Prompt: Find the line with "30. PdSiTe in" and the line with "31. ordered K0.5Rb0.5TlO" in the entries below; output exactly those two lines, every line between them, and no others.

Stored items
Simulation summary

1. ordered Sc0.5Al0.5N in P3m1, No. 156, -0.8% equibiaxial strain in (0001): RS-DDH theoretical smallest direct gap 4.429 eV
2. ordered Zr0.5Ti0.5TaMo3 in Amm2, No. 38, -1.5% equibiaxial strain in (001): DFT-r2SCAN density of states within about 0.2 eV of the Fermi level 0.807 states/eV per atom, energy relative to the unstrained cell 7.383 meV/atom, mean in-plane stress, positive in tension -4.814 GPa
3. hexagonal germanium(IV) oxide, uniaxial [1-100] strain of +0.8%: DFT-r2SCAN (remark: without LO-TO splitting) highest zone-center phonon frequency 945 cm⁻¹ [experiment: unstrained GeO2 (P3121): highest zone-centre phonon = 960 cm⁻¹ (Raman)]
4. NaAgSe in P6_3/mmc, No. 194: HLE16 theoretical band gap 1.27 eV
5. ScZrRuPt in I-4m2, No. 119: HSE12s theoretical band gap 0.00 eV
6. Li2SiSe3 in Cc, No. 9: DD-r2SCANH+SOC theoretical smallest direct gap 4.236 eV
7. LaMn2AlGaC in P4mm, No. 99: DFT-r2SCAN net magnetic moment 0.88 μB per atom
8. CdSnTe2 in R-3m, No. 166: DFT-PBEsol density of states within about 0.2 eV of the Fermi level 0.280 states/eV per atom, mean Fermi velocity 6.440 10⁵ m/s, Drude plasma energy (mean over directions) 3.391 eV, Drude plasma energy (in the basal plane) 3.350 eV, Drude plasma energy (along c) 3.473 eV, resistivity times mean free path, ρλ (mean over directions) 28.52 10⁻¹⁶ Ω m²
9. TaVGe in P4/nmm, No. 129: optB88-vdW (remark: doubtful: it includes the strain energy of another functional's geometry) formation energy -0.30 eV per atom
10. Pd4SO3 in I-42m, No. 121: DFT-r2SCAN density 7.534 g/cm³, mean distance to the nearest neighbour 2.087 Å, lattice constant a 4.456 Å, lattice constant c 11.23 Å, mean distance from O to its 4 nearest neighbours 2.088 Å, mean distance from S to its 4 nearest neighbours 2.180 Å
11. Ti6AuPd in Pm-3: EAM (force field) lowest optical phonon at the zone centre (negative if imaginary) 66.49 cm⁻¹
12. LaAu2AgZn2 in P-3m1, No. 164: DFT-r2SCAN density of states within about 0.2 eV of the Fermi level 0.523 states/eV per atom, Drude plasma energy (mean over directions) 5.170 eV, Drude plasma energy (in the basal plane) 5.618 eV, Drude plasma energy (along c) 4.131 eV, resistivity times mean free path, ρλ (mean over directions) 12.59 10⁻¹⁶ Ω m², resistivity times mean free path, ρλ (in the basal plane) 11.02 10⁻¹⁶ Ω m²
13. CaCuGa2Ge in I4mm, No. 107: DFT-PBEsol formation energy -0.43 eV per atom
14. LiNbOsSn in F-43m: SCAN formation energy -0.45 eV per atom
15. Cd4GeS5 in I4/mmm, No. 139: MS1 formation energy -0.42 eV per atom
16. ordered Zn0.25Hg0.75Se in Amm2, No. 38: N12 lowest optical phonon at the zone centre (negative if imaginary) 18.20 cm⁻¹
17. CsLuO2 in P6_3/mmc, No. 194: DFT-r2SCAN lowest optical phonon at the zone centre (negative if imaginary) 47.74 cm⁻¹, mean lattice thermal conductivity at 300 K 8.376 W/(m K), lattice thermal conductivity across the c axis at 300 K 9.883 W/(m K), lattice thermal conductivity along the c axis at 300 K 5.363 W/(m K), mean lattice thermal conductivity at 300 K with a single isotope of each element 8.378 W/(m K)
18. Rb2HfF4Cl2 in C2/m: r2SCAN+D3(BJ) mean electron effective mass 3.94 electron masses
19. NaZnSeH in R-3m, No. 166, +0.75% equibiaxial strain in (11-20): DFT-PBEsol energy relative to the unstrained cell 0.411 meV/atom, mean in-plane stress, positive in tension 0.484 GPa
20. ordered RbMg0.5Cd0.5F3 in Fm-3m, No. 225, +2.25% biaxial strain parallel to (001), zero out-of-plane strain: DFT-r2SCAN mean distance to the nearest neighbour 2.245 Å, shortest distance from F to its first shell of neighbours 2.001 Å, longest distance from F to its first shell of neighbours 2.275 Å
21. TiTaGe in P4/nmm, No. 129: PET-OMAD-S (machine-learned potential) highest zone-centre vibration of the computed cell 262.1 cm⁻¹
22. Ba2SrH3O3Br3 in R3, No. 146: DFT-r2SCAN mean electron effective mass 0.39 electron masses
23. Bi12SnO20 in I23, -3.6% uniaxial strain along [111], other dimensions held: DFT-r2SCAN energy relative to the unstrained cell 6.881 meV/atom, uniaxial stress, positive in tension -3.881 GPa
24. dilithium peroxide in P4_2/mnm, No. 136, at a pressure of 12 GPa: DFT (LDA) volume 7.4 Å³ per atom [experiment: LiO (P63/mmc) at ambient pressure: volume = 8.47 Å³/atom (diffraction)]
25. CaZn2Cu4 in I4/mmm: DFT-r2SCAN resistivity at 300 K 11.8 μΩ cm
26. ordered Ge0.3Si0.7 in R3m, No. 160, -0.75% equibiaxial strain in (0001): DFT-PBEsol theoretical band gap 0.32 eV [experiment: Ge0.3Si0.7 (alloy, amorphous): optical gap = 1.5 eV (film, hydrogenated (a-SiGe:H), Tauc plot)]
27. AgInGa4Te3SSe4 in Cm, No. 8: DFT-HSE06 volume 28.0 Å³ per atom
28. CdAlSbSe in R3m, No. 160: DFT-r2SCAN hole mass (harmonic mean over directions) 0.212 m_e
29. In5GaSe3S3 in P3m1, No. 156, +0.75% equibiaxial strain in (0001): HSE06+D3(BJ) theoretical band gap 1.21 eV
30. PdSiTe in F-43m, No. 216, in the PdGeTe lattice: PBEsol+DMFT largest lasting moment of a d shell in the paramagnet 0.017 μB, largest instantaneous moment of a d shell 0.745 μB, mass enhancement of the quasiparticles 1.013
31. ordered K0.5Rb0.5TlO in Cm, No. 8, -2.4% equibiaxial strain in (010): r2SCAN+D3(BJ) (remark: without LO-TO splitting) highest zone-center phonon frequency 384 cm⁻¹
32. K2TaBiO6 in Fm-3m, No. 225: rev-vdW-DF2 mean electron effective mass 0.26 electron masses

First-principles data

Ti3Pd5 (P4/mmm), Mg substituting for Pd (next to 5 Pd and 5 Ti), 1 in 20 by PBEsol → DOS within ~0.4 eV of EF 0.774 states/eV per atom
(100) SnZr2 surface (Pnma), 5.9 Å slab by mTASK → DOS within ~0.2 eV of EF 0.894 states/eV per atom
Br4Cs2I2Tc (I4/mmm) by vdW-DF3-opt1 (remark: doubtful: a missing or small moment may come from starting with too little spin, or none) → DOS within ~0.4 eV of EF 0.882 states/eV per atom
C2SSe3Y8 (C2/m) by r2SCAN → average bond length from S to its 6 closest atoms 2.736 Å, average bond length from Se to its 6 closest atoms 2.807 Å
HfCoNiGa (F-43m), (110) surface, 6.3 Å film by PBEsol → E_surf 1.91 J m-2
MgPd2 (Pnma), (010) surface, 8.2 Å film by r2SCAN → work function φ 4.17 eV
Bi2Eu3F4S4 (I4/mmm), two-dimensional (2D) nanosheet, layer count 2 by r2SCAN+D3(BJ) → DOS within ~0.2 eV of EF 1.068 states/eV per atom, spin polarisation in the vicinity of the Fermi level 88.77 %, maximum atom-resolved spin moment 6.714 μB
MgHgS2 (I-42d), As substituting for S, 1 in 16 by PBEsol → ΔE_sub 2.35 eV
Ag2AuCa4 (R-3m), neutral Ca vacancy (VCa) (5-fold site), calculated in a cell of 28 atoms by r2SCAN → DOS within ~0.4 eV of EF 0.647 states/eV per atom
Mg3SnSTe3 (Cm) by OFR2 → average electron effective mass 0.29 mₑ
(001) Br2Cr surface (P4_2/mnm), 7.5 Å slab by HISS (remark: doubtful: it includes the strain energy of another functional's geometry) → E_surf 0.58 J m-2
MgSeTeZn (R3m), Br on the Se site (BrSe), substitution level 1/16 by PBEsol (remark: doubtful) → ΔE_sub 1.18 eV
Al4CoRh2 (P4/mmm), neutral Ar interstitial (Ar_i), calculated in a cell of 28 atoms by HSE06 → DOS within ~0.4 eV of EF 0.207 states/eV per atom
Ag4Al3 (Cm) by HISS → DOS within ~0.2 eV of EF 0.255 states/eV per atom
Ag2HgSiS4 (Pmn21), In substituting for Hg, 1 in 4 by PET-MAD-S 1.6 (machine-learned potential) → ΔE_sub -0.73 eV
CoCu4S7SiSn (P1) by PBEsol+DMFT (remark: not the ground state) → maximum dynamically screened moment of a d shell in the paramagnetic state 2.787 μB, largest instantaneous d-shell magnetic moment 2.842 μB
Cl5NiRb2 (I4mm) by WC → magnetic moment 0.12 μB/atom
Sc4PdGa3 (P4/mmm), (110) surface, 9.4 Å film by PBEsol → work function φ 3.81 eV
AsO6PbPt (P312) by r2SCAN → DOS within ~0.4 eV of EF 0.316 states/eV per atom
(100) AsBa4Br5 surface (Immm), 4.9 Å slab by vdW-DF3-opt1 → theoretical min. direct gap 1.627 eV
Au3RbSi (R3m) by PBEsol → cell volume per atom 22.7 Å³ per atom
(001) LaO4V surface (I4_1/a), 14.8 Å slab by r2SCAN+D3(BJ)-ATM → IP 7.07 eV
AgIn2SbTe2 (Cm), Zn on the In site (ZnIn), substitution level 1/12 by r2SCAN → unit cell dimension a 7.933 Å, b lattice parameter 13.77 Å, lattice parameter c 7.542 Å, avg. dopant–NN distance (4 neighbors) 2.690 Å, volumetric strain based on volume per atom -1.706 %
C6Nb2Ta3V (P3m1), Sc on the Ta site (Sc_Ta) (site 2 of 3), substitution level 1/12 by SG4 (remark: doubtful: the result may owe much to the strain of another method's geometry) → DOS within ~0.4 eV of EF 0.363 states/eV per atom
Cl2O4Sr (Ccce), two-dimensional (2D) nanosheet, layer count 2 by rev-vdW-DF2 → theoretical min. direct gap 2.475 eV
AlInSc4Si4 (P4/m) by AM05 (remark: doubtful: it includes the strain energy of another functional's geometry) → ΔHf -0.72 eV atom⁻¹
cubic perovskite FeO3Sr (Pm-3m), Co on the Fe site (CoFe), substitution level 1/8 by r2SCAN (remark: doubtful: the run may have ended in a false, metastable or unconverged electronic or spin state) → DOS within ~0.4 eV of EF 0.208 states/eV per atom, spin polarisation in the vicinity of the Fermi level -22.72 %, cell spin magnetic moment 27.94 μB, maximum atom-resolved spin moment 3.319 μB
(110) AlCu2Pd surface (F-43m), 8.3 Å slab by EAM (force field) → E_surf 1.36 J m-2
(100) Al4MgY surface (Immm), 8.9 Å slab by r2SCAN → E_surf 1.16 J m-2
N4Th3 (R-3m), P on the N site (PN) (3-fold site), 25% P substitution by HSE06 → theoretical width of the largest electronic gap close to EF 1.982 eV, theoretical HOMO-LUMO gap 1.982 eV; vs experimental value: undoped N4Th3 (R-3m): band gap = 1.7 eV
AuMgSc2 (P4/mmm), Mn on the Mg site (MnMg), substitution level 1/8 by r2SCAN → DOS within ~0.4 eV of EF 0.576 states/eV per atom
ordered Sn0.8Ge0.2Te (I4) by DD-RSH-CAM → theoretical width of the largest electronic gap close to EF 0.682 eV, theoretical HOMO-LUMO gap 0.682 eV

Your solution:
30. PdSiTe in F-43m, No. 216, in the PdGeTe lattice: PBEsol+DMFT largest lasting moment of a d shell in the paramagnet 0.017 μB, largest instantaneous moment of a d shell 0.745 μB, mass enhancement of the quasiparticles 1.013
31. ordered K0.5Rb0.5TlO in Cm, No. 8, -2.4% equibiaxial strain in (010): r2SCAN+D3(BJ) (remark: without LO-TO splitting) highest zone-center phonon frequency 384 cm⁻¹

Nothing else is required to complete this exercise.